Cross-validation with one sample omitted (leave-out-one cross-validation) was performed for the validation of all models. A large number of cancellation groups correspond to validation with a small perturbation of the statistical sample, whereas a small number of cancellation groups correspond to a heavy perturbation. Using a large number of samples combined with the leave-out-one method for cross-validation, the perturbation of the model at each step will be small. This procedure tends to “overfit” the model and often leads to too “optimistic” modeling results. For this reason, the leave-more-out method for cross-validation may be preferable. Therefore, the number of samples left out during cross-validation of the air-dry density model was increased up to 42% to obtain more realistic results. Even when 40% of the samples were removed in CV, the r 2 is still 0.9, the RMSECV is only 0.02 g/cm3 (Fig. 4a), and the RPD is 3.2 (Fig. 4b). The robustness of the model seems to be proven and it can be concluded that the model is stable and well qualified for prediction.

Fig. 4
figure 4

a Relationships between r 2 (filled circles) and RMSECV (open circles), respectively, and the percentage of samples left out in cross-validation (CV) for air-dry density (sample set A) using 8 PLS components. b RPD versus the percentage of samples left out in cross-validation.
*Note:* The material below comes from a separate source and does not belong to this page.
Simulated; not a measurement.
{"series": "added Cl (3/4 for each (1×1) cell), on bare fcc (100) faces of the class: metal", "what_changes": "the material, and with it the slab's cell and thickness", "about": "These values are gathered from the members' own records, and the series may have further members that aren't given here. A pair of members is compared in the methods that have both. The methods disagree on it if two put it in opposite orders, each by more than any stated margin, and it's otherwise too close to tell if one is within that margin. Signs are counted likewise. A percentage is null where the mean size is within the margin. Agreement between methods doesn't show that they're right.", "quantities": [{"quantity": "the mean energy of 1/2 Cl₂(g) → Cl(surface), in eV", "methods_and_checks": ["r²SCAN+rVV10, on the lowest structures that a search on learned potentials and DFT's relaxations found. A mean or a change counts from the starting surface. RPBE and rev-vdW-DF2 are single points on the r²SCAN+rVV10 structures and lattice, and of those only rev-vdW-DF2 has dispersion. The cell keeps the untreated lattice, so a modified layer can be strained. Energies have no zero-point, thermal or spin–orbit terms, and none is a barrier. Against measurements, r²SCAN+rVV10 overbound atoms on metals by a mean 12% of their bonds (28% for halogens), where RPBE erred by 5%, and its shifts of levels were off by 38%. Both missed our marks."], "members": [{"member": "bare Ag(100), at 9.0 per nm²", "note": "Back bonds broken in the cell: 20. Added atoms that lie beneath a neighbour: 2. Atoms that lie over 1.2 Å from the starting places that they best match: 3 Ag (up to 4.1 Å; 3 lifted by over 1.5 Å, and at most 2.7).", "r²SCAN+rVV10": -1.76, "RPBE": -1.05, "rev-vdW-DF2": -1.45}, {"member": "bare Al(100), at 9.4 per nm²", "note": "Back bonds broken in the cell: 27. Added atoms that lie beneath a neighbour: 4. Atoms that lie over 1.2 Å from the starting places that they best match: 4 Al (up to 4.7 Å; 4 lifted by over 1.5 Å, and at most 3.4). New bonds among the surface's own atoms: 3 Al–Al.", "r²SCAN+rVV10": -2.4, "RPBE": -1.94, "rev-vdW-DF2": -2.22}, {"member": "bare Cu(100), at 11.8 per nm²", "note": "Back bonds broken in the cell: 20. Added atoms that lie beneath a neighbour: 2. Atoms that lie over 1.2 Å from the starting places that they best match: 3 Cu (up to 4.9 Å; 3 lifted by over 1.5 Å, and at most 4.7). New bonds among the surface's own atoms: 1 Cu–Cu.", "r²SCAN+rVV10": -1.86, "RPBE": -1.22, "rev-vdW-DF2": -1.59}], "agreement": {"margin": 0.03, "all methods": {"on_each_member's_sign": {"agree": 3, "disagree": 0}, "on_each_pair's_order": {"agree": 3, "disagree": 0}}, "RPBE against r²SCAN+rVV10": {"on_each_member's_sign": {"agree": 3, "disagree": 0}, "on_each_pair's_order": {"agree": 3, "disagree": 0}, "mean_difference": 0.603, "mean_absolute_difference_as_percent_of_the_mean_size": 30.1, "mean_absolute_difference_in_changes_between_members_as_percent_of_their_mean_size": 39.1}, "rev-vdW-DF2 against r²SCAN+rVV10": {"on_each_member's_sign": {"agree": 3, "disagree": 0}, "on_each_pair's_order": {"agree": 3, "disagree": 0}, "mean_difference": 0.253, "mean_absolute_difference_as_percent_of_the_mean_size": 12.6, "mean_absolute_difference_in_changes_between_members_as_percent_of_their_mean_size": 20.3}}}, {"quantity": "the change of the work function, in eV", "methods_and_checks": ["r²SCAN+rVV10, on the lowest structures that a search on learned potentials and DFT's relaxations found. A mean or a change counts from the starting surface. RPBE and rev-vdW-DF2 are single points on the r²SCAN+rVV10 structures and lattice, and of those only rev-vdW-DF2 has dispersion. The cell keeps the untreated lattice, so a modified layer can be strained. Energies have no zero-point, thermal or spin–orbit terms, and none is a barrier. Against measurements, r²SCAN+rVV10 overbound atoms on metals by a mean 12% of their bonds (28% for halogens), where RPBE erred by 5%, and its shifts of levels were off by 38%. Both missed our marks. A rebuilt layer's shift of levels depends on the structure that its search ended in, which all the methods share. In 42 such layers a second search moved it by a mean 23% (0.23 eV) in r²SCAN+rVV10, and by up to 2 eV, with a change of sign. It moved only one of 30 plain overlayers' shifts."], "members": [{"member": "bare Ag(100), at 9.0 per nm²", "r²SCAN+rVV10": 1.62, "RPBE": 1.57, "rev-vdW-DF2": 1.42}, {"member": "bare Al(100), at 9.4 per nm²", "r²SCAN+rVV10": 1.15, "RPBE": 1.19, "rev-vdW-DF2": 1.2}, {"member": "bare Cu(100), at 11.8 per nm²", "r²SCAN+rVV10": 1.28, "RPBE": 1.27, "rev-vdW-DF2": 1.18}], "agreement": {"margin": 0.03, "all methods": {"on_each_member's_sign": {"agree": 3, "disagree": 0}, "on_each_pair's_order": {"agree": 2, "disagree": 0, "too_close_to_tell": 1}}, "RPBE against r²SCAN+rVV10": {"on_each_member's_sign": {"agree": 3, "disagree": 0}, "on_each_pair's_order": {"agree": 3, "disagree": 0}, "mean_difference": -0.00667, "mean_absolute_difference_as_percent_of_the_mean_size": 2.5, "mean_absolute_difference_in_changes_between_members_as_percent_of_their_mean_size": 19.1}, "rev-vdW-DF2 against r²SCAN+rVV10": {"on_each_member's_sign": {"agree": 3, "disagree": 0}, "on_each_pair's_order": {"agree": 2, "disagree": 0, "too_close_to_tell": 1}, "mean_difference": -0.0833, "mean_absolute_difference_as_percent_of_the_mean_size": 8.6, "mean_absolute_difference_in_changes_between_members_as_percent_of_their_mean_size": 53.2}}}]}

Two outliers were removed in the CV leaving out more samples

The good model statistics obtained in this study might be due to the fact that measurement sites for the measurement of NIR spectra, density, and fiber lengths were strictly coincided.

Conclusion

The results not only demonstrate again that NIR spectroscopy has the potential to predict the air-dry density and fiber length of E. camaldulensis solid wood with high accuracy and precision, they also show that still an improvement of PLS-R models was possible compared to already published results. To the best knowledge of the authors, the results are the first that fully fulfill the requirements of AACC Method 39-00 for screening in breeding programs (RPD ≥ 2.5) with RPDs for the NIR-PLS-R models of 3.3 for air-dry density and 3.5 for fiber length. This allows drawing the conclusion that the models are at least applicable for screening in breeding programs as they lie in-between screening (RPD ≥ 2.5) and quality control (RPD ≥ 5).
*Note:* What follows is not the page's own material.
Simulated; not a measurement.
{"formula": "CaLaAl3O7", "space_group": "P2_1", "property": "surface energy and band edges", "of": {"face": "(1 0 -1)", "termination": "O, with CaAlO at 0.58 Å beneath it as cut"}, "method": {"name": "r²SCAN on a slab, with HSE06 for the band edges that are marked so", "program": "dft", "known_error": "In our tests on ten faces, ionisation energies were on average 0.4 eV off in HSE06 and 0.8 in r²SCAN, and up to 1.1 and 1.7 too low (MgO), and seven faces' affinities 0.3 and 0.4 eV off on average, and up to 0.9 and 1.2; the surface energy is untested."}, "notes": ["The band edges are the crystal's own, and leave out the face's states in the gap.", "The cut isn't flat, but goes round some atoms.", "The cut breaks 8.2 La–O (2.46 to 2.78 Å), 5.5 Ca–O (2.41 Å) and 2.7 Al–O (1.78 Å) bonds per nm², besides 5.5 Ca–O (3.05 to 3.06 Å) contacts, for the two new faces together.", "The slab is bare and stoichiometric. A learned potential (PET-OMat) chose its cut and starting positions, from which r²SCAN relaxed it, with its middle held. A reconstruction may have been missed.", "The remaining notes are on the crystal's structure and ground state.", "The gap in r²SCAN is typically 20 to 30% too narrow, by our tests."], "structure": {"cell": {"a": 5.158, "b": 7.807, "c": 7.796, "beta": 90.33}, "sites": [["Ca", "2a", 0.0209, 0, 0.4196], ["La", "2a", 0.0043, 0.6762, 0.0959], ["Al", "2a", 0.4636, 0.194, 0.5991], ["Al", "2a", 0.4579, 0.4813, 0.8853], ["Al", "2a", 0.5007, 0.8364, 0.757], ["O", "2a", 0.2064, 0.9734, 0.1057], ["O", "2a", 0.2004, 0.6922, 0.3877], ["O", "2a", 0.3109, 1.0043, 0.6728], ["O", "2a", 0.298, 0.4148, 0.0762], ["O", "2a", 0.3174, 0.233, 0.4002], ["O", "2a", 0.3061, 0.6799, 0.8534], ["O", "2a", 0.3183, 0.3487, 0.7311]], "relaxed_in": "r²SCAN", "starting_structure": "a calculated one from the Materials Project", "slab": {"atoms": 120, "thickness_A": 21.6, "surface_cell": {"a": 7.81, "b": 9.32, "gamma": 90.0}}}, "values": {"surface_energy_J_per_m2": 1.08, "ionisation_energy_eV": 6.91, "electron_affinity_eV": 1.9, "ionisation_energy_hse06_eV": 7.66, "electron_affinity_hse06_eV": 1.66, "gap_at_face_eV": 4.16, "filled_surface_states_above_valence_top_eV": 0.72, "empty_surface_states_below_conduction_bottom_eV": 0.13, "tensile_surface_stress_averaged_over_directions_N_per_m": 0.1, "outer_atoms_move_out_from_slab_middle_A": {"O": -0.14}}, "ground_state": {"method": "r²SCAN", "program": "dft", "energy_above_hull_meV_per_atom": 10, "magnetic_order": "none"}, "notes_on_the_results": {"notes": ["Relaxing forms new Al–O bonds of 1.92 Å in place of severed ones."]}, "run_times": {"this_property": ["The learned potential PET-OMat, first guess at the structure, which DFT may not use (24 atoms): 9 s on 4 vCPUs (Intel Xeon).", "The learned potential PET-OMat, screening and relaxations of candidate slabs, 4 runs (at most 128 atoms): from 84 s (1 face) to 10 min (14 faces) on 16 vCPUs, summing to 21 min.", "r²SCAN relaxation in a fixed cell, 2 runs (cell with vacuum): 70 s (48 atoms, 9 k-points, 6 steps) and 2.6 min (72 atoms, 6 k-points, 5 steps) on 4 vCPUs (Intel Xeon 6975P-C).", "r²SCAN relaxation in a fixed cell, 6 runs (cell with vacuum): from 24 s (48 atoms, 12 k-points, 6 steps) to 90 s (120 atoms, 6 k-points, 6 steps) on 16 vCPUs, summing to 4.3 min.", "r²SCAN single point, 9 runs: from 18 s (24 atoms, 54 k-points) to 2.7 min (72 atoms, 9 k-points, cell with vacuum) on 4 vCPUs, summing to 6.6 min.", "r²SCAN single point, 12 runs: from 15 s (48 atoms, 12 k-points, cell with vacuum) to 4.0 min (72 atoms, 77 k-points, cell with vacuum) on 16 vCPUs, summing to 11 min.", "r²SCAN single point with band energies, 4 runs (cell with vacuum): from 50 s (72 atoms, 9 k-points, bands at 16 k-points) to 93 s (120 atoms, 9 k-points, bands at 14 k-points) on 16 vCPUs (AMD EPYC), summing to 4.2 min.", "r²SCAN single point with band energies, 2 runs (24 atoms, bands at 1 k-point): 11 s (16 k-points) and 14 s (24 k-points) on 4 vCPUs (AMD EPYC).", "HSE06 single point, 5 runs: from 17 s (24 atoms, 16 k-points) to 90 s (72 atoms, 4 k-points, cell with vacuum) on 16 vCPUs (AMD EPYC), summing to 4.2 min.", "Together these used 13 vCPU-hours.", "These runs were for 6 cuts of its faces together."]}}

Further investigations including more trees and/or also trees from other Eucalyptus sp. will reveal if similar good results can be obtained. Based on the test set validation results and the results obtained by increasing the percentage of samples left out during cross-validation of the air-dry density, samples up to 42% (which has proven the stability of the model) suggest that this goal could be reached confirming the applicability of NIR spectroscopy for quality control.